There’s no better tribute to the late American musician and activist Pete Seeger than a show that takes an audience along for a sing-along tour.
The Incompleat Folksinger is based on an autobiography and imagines concerts that Seeger would have given on the road between 1935 and 1970, around the same time he wrote the book.
“The audience kind of becomes another character in the show. They become the audiences at all these different concert moments and are encouraged to sing along,” said actor Mark Hellman, who plays Seeger and has over thirty years as a multi-disciplinary performing artist.
“Seeger was kind of famous for getting people to sing with him so they feel very embedded in the action of the play.”
The show is directed by Ross Desprez and will be at the Ladysmith Waterfront Gallery next Friday and Saturday for three performances.
The book is brought to life with the words spoken by Hellman all coming from Seeger’s own writing through the different sections of the book.
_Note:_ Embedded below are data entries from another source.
According to DFT-r2SCAN, AlNb (space group #67) (on the lattice of WAl) has an average DOS within approximately ±0.2 eV of the Fermi level of 0.375 states/eV per atom and an average electron speed at the Fermi level of 6.131 10⁵ m/s.
At the DFT-r2SCAN level, MoTa (space group #65) (+0.75% biaxial strain in the (100) plane) shows an average DOS within approximately ±0.2 eV of the Fermi level of 0.721 states/eV per atom and an average electron speed at the Fermi level of 6.542 10⁵ m/s.
At the r2SCAN+rVV10 level, Fe2RhCo (space group Cmmm) shows an average DOS within approximately ±0.2 eV of the Fermi level of 0.646 states/eV per atom, an electron spin polarization in an energy window around EF of -62.81 % and a largest local spin magnetic moment μ_spin of 3.164 μB.
According to revPBE, Ni₃Pt₂Co₃ (space group #6) has an average DOS within approximately ±0.2 eV of the Fermi level of 1.111 states/eV per atom, an electron spin polarization in an energy window around EF of -70.68 % and a largest local spin magnetic moment μ_spin of 1.823 μB.
According to revPBE+D3(BJ), CuSnO₂ (space group #99) (at 4 GPa) has an average DOS within approximately ±0.2 eV of the Fermi level of 0.494 states/eV per atom and an average electron speed at the Fermi level of 3.299 10⁵ m/s.
According to DFT-r2SCAN, Cu3Al4 (space group C2/m) (on the lattice of Ni3Al4) has an average DOS within approximately ±0.2 eV of the Fermi level of 0.323 states/eV per atom.
According to DFT-PBEsol, Ga3AlN3P (space group P3m1) (+6.75% shear strain between [0001] and [1-100]) has an average DOS within approximately ±0.2 eV of the Fermi level of 0.059 states/eV per atom, a strain energy per atom of 11.06 meV atom⁻¹ and a τ of 3.893 GPa.
At the PBE+D3(BJ) level, TaHfVS₆ (space group #156) (+2% uniaxial strain along [1-100]) shows an average DOS within approximately ±0.2 eV of the Fermi level of 0.355 states/eV per atom, an electron spin polarization in an energy window around EF of 41.04 %, a largest local spin magnetic moment μ_spin of 1.131 μB, a strain energy per atom of 3.049 meV atom⁻¹ and a σ (uniaxial, tension positive) of 2.682 GPa.
According to AM05, PdPt₂TiSi₄ (space group #6) (-3% biaxial strain in the (001) plane) has an average DOS within approximately ±0.2 eV of the Fermi level of 0.570 states/eV per atom.
According to DFT (LDA), rock-salt silver fluoride (space group #225) (remark: doubtful) has an average DOS within approximately ±0.2 eV of the Fermi level of 0.234 states/eV per atom.
According to DFT-PBEsol, MnCdTe₂ (space group #123) (remark: not the ground state) has an average DOS within approximately ±0.2 eV of the Fermi level of 0.337 states/eV per atom, an average electron speed at the Fermi level of 5.801 10⁵ m/s, an electron spin polarization in an energy window around EF of 25.71 %, a largest local spin magnetic moment μ_spin of 4.220 μB and a structural energy difference relative to the R3m form of 64.07 meV atom⁻¹.
At the SCAN level, SnInAg₅Sb (space group #25) (-3% biaxial strain in the (001) plane) shows an average DOS within approximately ±0.2 eV of the Fermi level of 0.294 states/eV per atom.
At the DFT-PBEsol level, CoMn₂O₃ (space group #71) shows an average DOS within approximately ±0.2 eV of the Fermi level of 0.551 states/eV per atom, an electron spin polarization in an energy window around EF of 6.43 % and a largest local spin magnetic moment μ_spin of 4.050 μB.
At the DFT-r2SCAN level, BiP₃Se₂Te₄ (space group #44) shows an average DOS within approximately ±0.2 eV of the Fermi level of 0.459 states/eV per atom.
At the optB88-vdW level, osbornite (titanium nitride) (+1.5% uniaxial strain along [111], other dimensions held) shows an average DOS within approximately ±0.2 eV of the Fermi level of 0.442 states/eV per atom and an average electron speed at the Fermi level of 6.742 10⁵ m/s.
According to DFT (LDA), Cu₃Mn₂ (space group #12) (+3% biaxial strain in the (001) plane, other dimensions held) has an average DOS within approximately ±0.2 eV of the Fermi level of 0.743 states/eV per atom, an electron spin polarization in an energy window around EF of -37.71 % and a largest local spin magnetic moment μ_spin of 3.264 μB.
At the WC level, h-Al₂Ti (+2.4% uniaxial strain along [100], other dimensions held) shows an average DOS within approximately ±0.2 eV of the Fermi level of 0.475 states/eV per atom.
According to DFT (LDA), NbTiHf₂N₄ (space group #47) has an average DOS within approximately ±0.2 eV of the Fermi level of 0.384 states/eV per atom.
According to DFT-PBEsol, MoHfTi₂C₄ (space group #12) (-1.2% uniaxial strain along [010]) has an average DOS within approximately ±0.2 eV of the Fermi level of 0.329 states/eV per atom, a strain energy per atom of 2.353 meV atom⁻¹ and a σ (uniaxial, tension positive) of -5.786 GPa.
According to vdW-DF-cx, AgCo₂Ta (space group #123) (remark: doubtful) has an average DOS within approximately ±0.2 eV of the Fermi level of 0.160 states/eV per atom.
According to DFT-PBEsol, Cu₅Mo₂Ti₃ (space group #156) (at 5 GPa) has an average DOS within approximately ±0.2 eV of the Fermi level of 0.918 states/eV per atom.
According to LDA (VWN), Ge₂Al₂Te₅ (space group #164) (at 1 GPa) (remark: doubtful) has an average DOS within approximately ±0.2 eV of the Fermi level of 0.138 states/eV per atom.
At the rVV10 level, PtWS₂Se₂ (space group #10) shows an average DOS within approximately ±0.2 eV of the Fermi level of 0.559 states/eV per atom.
At the PW91 level, AgLaO₃ (space group #221) shows an average DOS within approximately ±0.2 eV of the Fermi level of 0.173 states/eV per atom.
According to DFT-PBEsol, Mo6CoAg (space group Pm-3) has an average DOS within approximately ±0.2 eV of the Fermi level of 1.145 states/eV per atom, an electron spin polarization in an energy window around EF of -20.96 % and a largest local spin magnetic moment μ_spin of 0.803 μB.
At the DFT-PBEsol level, InAg₂ (space group #194) shows an average DOS within approximately ±0.2 eV of the Fermi level of 0.225 states/eV per atom.
According to DFT-PBE, Zr₂Ta₃C₃Si₂ (space group #160) has an average DOS within approximately ±0.2 eV of the Fermi level of 0.508 states/eV per atom.
According to DFT-PBEsol, CoCuAl (space group I4mm) (on the lattice of CoAgAl) (remark: doubtful) has an average DOS within approximately ±0.2 eV of the Fermi level of 0.613 states/eV per atom.
At the revPBE+D3 level, Cu₂NF (space group #115) (at 5 GPa) shows an average DOS within approximately ±0.2 eV of the Fermi level of 0.312 states/eV per atom and an average electron speed at the Fermi level of 3.456 10⁵ m/s.
According to DFT-PBEsol, Nb₂TaC₃ (space group #71) (-2.25% uniaxial strain along [001]) has an average DOS within approximately ±0.2 eV of the Fermi level of 0.330 states/eV per atom, a strain energy per atom of 9.245 meV atom⁻¹ and a σ (uniaxial, tension positive) of -12.07 GPa.
According to DFT-PBEsol, purple plague (AuAl₂) (space group #225) has an average DOS within approximately ±0.2 eV of the Fermi level of 0.301 states/eV per atom, an average electron speed at the Fermi level of 10.96 10⁵ m/s and a melting point of 1208 K. Measurements on it find a melting point of 1060 °C (CaF2 type).
At the DFT-PBE level, AlTa₃ZrC₅ (space group #160) (-2.25% uniaxial strain along [0001]) shows an average DOS within approximately ±0.2 eV of the Fermi level of 0.221 states/eV per atom.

“When he decided to write the autobiography 35 years into his career he knew it would be a very incomplete picture that would be drawn,” Hellman said, noting that the title is not a typo but in fact a reference to a book Seeger enjoyed entitled The Compleat Angler, first published in 1653.
In making the play, which debuted in 2015 and has toured the country, a timeline was found that started around 1935 during Seeger’s formative years playing the banjo.
The audience follows him from playing in a union hall in Oklahoma City alongside Woody Guthrie with an intimate audience of 50, to him protesting the Vietnam War on the Washington Mall in 1969 singing to half a million people.
Seeger also travelled to perform in Lebanon and Israel a week before the Six Day War in 1967.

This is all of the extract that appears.